• [YOUR OBJECTIVE] Calculate how many lines of the data hold "checked". The answer consists of that number only.

Collected data:
************

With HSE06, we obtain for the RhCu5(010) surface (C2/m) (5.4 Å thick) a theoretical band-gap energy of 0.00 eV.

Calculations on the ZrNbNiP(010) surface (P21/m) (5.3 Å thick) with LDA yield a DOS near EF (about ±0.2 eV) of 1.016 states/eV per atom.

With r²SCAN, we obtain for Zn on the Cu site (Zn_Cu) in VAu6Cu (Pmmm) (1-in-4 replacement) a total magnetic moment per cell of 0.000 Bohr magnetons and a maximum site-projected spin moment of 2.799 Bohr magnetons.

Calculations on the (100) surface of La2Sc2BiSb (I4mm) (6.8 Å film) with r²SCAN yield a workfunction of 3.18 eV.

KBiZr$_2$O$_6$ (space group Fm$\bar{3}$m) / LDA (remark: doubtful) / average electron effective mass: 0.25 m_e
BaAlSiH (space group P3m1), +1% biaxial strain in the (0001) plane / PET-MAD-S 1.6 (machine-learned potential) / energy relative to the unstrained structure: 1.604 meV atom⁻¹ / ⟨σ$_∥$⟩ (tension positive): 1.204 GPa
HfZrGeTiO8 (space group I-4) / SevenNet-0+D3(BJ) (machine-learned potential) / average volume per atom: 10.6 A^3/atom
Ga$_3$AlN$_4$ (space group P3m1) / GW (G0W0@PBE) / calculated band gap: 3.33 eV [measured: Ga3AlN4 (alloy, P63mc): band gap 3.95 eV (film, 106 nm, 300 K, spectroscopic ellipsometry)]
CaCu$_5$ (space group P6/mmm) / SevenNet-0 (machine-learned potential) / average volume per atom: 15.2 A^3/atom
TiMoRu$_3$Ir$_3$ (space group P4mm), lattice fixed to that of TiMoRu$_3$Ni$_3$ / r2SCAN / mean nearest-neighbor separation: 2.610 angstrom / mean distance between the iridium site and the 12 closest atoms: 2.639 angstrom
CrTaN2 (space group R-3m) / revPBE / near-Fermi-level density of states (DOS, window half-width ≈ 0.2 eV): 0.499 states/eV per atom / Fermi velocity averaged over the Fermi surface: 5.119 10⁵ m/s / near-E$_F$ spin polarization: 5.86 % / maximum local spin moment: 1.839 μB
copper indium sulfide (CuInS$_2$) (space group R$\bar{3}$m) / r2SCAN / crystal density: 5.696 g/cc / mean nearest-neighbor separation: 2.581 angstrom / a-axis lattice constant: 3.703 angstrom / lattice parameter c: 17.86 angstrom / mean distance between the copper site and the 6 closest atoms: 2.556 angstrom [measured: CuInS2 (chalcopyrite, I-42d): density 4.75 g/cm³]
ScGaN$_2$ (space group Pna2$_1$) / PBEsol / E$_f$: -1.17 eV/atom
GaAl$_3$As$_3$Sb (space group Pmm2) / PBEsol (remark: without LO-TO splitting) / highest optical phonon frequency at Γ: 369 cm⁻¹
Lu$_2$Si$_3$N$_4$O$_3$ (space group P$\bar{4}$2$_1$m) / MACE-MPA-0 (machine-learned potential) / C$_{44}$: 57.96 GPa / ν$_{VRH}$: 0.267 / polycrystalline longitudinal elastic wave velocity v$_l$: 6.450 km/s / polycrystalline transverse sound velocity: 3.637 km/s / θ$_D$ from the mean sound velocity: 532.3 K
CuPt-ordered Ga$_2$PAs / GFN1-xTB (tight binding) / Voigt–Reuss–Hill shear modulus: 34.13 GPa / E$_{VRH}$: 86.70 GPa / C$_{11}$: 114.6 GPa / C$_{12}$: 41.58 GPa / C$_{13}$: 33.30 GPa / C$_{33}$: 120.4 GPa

************

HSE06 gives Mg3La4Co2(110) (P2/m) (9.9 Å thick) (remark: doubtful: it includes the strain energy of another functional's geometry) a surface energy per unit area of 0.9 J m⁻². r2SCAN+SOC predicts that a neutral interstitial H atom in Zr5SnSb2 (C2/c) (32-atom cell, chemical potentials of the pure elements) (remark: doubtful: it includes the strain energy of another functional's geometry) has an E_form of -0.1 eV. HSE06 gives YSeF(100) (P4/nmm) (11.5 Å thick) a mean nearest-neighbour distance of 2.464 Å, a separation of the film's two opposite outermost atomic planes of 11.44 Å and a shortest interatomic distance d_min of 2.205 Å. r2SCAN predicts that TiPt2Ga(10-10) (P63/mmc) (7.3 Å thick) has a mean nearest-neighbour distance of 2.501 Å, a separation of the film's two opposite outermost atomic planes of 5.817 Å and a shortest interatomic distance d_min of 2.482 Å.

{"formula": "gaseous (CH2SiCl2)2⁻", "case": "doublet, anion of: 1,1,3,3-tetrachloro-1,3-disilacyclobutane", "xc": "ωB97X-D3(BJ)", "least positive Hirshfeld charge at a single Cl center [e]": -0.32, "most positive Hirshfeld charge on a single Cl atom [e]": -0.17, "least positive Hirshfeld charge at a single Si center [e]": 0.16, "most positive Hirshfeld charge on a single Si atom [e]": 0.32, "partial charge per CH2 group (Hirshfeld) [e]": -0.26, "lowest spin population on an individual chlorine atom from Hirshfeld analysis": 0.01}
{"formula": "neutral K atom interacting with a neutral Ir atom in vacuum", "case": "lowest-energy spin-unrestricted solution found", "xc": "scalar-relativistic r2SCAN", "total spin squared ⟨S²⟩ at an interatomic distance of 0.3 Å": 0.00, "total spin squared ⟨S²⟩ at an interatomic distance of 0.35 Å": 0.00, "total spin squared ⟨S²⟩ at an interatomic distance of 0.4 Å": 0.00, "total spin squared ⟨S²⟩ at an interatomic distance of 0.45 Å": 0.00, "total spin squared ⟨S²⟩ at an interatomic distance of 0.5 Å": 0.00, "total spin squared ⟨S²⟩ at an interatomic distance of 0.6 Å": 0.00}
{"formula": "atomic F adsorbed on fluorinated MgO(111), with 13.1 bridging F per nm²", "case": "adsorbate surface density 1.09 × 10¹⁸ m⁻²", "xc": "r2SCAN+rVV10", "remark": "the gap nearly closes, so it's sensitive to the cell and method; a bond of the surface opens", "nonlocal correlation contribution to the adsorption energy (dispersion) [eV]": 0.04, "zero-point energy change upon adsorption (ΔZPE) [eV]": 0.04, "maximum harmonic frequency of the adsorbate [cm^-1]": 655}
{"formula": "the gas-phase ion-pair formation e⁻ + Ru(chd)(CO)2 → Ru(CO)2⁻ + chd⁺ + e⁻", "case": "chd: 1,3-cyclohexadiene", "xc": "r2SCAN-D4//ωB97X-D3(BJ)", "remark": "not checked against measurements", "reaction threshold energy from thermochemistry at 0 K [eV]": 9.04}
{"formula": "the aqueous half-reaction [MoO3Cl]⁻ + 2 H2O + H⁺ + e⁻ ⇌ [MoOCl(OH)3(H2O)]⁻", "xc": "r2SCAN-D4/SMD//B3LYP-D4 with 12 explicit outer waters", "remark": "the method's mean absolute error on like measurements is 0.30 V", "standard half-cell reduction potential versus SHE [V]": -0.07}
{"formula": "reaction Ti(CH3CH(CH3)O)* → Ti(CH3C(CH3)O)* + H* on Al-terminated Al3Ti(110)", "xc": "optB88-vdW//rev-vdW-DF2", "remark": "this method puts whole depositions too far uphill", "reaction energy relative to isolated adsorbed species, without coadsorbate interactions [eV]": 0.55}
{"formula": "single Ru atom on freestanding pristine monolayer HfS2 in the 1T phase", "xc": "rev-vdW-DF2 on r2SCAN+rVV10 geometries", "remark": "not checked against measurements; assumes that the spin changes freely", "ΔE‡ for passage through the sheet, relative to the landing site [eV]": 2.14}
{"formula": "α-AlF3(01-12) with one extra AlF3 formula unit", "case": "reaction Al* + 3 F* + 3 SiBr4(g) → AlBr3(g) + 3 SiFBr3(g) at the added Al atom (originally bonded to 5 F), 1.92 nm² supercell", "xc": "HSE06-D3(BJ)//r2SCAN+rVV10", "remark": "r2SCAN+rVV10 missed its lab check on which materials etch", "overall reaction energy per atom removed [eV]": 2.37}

************

• [EXERCISE ANSWER] 2